== How to complete this task ==
Each line below from the one containing "Within DFT-LDA, a" through the one containing "Within DFT (PBE), TaNbC2" should be output exactly as it stands, and no other line should appear.
[Start of Attachment]
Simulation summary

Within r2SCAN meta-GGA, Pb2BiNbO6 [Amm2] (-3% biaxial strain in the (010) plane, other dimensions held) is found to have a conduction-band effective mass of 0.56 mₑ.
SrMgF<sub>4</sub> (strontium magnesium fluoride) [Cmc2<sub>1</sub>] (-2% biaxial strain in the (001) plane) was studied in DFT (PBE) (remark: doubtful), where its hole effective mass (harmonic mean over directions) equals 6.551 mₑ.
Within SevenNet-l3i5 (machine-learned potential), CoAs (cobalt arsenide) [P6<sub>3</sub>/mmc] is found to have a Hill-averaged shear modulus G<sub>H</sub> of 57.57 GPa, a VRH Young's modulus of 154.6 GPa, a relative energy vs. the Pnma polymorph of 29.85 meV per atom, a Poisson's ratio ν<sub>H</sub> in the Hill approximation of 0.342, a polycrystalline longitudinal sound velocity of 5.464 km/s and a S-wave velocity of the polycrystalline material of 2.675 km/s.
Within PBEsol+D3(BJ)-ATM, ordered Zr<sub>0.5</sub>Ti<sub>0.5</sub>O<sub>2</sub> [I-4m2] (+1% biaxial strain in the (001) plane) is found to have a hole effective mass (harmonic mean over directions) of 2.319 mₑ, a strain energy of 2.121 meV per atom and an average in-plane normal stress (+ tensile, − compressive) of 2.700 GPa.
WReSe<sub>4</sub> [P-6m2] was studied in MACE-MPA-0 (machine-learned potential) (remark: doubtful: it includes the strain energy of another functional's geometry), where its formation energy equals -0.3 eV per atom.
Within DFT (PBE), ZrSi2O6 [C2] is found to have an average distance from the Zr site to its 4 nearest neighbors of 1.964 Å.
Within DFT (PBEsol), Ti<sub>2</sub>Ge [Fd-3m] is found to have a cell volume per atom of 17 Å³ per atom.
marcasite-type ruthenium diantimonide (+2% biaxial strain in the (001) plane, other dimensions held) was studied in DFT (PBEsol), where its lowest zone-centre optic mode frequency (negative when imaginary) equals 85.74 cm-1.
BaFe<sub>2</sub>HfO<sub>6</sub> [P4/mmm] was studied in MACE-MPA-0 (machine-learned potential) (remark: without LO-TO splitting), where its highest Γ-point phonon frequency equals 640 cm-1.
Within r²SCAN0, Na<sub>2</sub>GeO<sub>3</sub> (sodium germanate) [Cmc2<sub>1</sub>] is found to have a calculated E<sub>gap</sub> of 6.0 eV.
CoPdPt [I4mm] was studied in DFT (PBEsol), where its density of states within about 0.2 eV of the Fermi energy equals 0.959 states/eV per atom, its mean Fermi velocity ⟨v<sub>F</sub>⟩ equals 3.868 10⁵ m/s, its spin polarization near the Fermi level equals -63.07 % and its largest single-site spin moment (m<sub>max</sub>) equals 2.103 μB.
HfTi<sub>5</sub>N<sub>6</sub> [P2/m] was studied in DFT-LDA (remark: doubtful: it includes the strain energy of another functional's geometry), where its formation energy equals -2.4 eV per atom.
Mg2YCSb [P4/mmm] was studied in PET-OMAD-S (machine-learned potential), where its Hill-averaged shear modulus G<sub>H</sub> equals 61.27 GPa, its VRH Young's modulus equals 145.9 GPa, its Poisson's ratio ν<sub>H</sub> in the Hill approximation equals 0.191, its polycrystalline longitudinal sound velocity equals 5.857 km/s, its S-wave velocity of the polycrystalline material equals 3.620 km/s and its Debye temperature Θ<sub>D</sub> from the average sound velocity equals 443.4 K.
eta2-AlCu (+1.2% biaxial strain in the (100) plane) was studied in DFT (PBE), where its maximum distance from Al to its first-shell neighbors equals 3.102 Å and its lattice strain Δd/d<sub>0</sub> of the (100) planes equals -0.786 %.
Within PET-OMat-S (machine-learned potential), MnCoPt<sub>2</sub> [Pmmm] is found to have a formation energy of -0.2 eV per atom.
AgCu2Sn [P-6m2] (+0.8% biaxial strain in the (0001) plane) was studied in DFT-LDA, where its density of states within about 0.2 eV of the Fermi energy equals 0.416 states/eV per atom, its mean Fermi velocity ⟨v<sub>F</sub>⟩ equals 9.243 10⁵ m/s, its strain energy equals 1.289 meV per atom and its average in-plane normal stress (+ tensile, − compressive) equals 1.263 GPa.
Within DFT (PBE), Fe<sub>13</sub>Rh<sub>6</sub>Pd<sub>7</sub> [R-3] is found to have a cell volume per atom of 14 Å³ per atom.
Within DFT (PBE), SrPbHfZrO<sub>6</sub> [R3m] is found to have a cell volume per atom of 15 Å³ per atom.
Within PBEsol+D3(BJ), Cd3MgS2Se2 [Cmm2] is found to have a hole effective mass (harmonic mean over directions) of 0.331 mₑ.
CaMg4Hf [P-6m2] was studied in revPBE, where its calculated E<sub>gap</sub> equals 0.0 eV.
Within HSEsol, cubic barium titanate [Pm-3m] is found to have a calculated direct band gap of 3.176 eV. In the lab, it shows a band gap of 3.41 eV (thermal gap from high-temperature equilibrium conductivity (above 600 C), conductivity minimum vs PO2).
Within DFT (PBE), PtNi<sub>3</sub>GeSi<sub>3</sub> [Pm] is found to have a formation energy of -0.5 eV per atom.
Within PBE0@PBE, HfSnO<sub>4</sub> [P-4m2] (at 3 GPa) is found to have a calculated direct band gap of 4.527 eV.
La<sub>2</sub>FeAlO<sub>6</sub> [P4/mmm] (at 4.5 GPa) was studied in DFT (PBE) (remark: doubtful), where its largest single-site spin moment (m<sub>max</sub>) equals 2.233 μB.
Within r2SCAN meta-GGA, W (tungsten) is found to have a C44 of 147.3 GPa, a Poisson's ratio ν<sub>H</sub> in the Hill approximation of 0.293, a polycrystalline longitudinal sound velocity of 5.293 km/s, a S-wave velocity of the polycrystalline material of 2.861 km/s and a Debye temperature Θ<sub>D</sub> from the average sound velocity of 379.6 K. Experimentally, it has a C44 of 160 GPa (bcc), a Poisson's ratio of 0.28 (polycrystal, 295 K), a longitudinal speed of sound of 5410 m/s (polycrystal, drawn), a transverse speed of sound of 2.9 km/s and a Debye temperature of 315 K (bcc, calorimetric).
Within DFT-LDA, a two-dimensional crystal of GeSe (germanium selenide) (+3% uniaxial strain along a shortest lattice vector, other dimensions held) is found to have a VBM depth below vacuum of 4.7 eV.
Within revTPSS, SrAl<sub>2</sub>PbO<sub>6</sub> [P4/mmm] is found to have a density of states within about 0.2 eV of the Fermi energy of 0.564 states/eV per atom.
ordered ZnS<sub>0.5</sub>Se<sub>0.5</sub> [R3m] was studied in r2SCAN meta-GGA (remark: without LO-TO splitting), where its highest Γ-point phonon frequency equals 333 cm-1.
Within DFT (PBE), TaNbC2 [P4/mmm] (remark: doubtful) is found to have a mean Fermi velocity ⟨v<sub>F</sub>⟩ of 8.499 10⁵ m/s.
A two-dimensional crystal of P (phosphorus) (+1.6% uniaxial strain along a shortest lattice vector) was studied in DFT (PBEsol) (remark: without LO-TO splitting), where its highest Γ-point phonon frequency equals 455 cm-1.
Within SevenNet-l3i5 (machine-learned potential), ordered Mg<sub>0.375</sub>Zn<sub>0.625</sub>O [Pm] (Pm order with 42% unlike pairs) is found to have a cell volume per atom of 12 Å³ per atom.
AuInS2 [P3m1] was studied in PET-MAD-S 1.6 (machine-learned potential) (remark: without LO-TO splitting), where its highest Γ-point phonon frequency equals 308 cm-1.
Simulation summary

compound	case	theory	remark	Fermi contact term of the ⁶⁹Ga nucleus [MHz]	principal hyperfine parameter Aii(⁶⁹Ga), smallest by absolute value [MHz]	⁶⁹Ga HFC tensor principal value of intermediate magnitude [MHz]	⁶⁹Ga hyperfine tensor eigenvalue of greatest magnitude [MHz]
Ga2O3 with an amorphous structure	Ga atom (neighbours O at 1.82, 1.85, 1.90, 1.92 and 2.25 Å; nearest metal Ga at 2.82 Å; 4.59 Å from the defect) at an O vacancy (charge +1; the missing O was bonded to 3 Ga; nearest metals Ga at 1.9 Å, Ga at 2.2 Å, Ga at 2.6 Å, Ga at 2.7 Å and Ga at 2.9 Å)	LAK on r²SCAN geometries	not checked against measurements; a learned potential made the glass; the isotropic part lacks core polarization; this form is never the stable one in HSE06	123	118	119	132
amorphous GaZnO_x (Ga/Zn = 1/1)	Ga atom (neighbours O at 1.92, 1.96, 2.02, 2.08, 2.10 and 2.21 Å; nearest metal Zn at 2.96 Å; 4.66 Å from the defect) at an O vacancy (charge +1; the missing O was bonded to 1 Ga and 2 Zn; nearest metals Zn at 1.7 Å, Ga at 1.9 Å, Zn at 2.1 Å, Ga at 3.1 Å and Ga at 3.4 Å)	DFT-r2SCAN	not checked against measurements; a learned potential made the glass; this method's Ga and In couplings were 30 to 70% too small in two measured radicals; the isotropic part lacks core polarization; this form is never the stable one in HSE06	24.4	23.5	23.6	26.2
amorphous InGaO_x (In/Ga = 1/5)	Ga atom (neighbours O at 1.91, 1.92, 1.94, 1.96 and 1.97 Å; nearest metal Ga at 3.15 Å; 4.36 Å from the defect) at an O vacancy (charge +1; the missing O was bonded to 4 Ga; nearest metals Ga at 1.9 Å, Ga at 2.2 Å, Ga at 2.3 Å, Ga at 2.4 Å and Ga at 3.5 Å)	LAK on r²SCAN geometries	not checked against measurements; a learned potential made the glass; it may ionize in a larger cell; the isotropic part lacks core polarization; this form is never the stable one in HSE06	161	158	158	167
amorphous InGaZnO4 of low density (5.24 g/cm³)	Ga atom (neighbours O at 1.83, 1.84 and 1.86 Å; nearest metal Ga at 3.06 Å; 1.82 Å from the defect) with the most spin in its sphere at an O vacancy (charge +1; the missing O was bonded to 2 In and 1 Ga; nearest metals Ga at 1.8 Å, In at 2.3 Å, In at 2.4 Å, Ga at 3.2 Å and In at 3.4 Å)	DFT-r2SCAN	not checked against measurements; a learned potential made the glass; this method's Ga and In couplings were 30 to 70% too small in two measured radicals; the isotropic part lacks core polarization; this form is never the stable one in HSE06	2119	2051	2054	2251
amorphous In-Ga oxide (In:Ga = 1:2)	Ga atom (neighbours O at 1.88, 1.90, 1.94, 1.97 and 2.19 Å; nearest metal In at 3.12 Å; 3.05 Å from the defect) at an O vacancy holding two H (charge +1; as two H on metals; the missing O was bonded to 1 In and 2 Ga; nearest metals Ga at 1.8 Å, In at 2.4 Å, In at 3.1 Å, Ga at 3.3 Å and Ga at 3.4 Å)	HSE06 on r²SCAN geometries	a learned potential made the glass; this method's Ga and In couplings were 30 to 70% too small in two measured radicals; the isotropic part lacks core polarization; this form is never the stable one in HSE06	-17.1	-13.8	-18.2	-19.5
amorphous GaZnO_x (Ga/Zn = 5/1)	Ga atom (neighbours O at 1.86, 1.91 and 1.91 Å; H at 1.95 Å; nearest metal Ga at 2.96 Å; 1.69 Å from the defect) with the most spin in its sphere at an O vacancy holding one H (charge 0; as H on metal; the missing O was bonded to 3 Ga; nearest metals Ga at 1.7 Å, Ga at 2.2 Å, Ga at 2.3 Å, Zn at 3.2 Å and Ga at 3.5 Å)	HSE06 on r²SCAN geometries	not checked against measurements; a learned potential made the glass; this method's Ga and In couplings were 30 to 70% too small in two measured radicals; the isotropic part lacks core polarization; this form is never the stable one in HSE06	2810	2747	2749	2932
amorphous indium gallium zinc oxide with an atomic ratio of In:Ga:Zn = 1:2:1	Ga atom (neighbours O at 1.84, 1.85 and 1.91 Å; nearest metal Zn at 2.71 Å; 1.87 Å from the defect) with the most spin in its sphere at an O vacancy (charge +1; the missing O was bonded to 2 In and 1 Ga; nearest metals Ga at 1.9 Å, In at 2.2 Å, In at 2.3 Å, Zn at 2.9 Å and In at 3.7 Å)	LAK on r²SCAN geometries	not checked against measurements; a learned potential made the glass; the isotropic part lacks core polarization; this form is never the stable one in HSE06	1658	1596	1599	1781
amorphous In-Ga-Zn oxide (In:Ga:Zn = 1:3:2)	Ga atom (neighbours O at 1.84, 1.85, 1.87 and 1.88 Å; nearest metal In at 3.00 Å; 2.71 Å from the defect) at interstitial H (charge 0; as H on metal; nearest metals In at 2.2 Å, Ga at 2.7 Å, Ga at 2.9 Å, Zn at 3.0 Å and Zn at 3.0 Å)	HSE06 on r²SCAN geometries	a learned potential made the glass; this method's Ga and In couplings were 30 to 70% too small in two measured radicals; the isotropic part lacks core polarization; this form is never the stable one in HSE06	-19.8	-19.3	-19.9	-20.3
[End of Attachment]
== Written answer ==
Within DFT-LDA, a two-dimensional crystal of GeSe (germanium selenide) (+3% uniaxial strain along a shortest lattice vector, other dimensions held) is found to have a VBM depth below vacuum of 4.7 eV.
Within revTPSS, SrAl<sub>2</sub>PbO<sub>6</sub> [P4/mmm] is found to have a density of states within about 0.2 eV of the Fermi energy of 0.564 states/eV per atom.
ordered ZnS<sub>0.5</sub>Se<sub>0.5</sub> [R3m] was studied in r2SCAN meta-GGA (remark: without LO-TO splitting), where its highest Γ-point phonon frequency equals 333 cm-1.
Within DFT (PBE), TaNbC2 [P4/mmm] (remark: doubtful) is found to have a mean Fermi velocity ⟨v<sub>F</sub>⟩ of 8.499 10⁵ m/s.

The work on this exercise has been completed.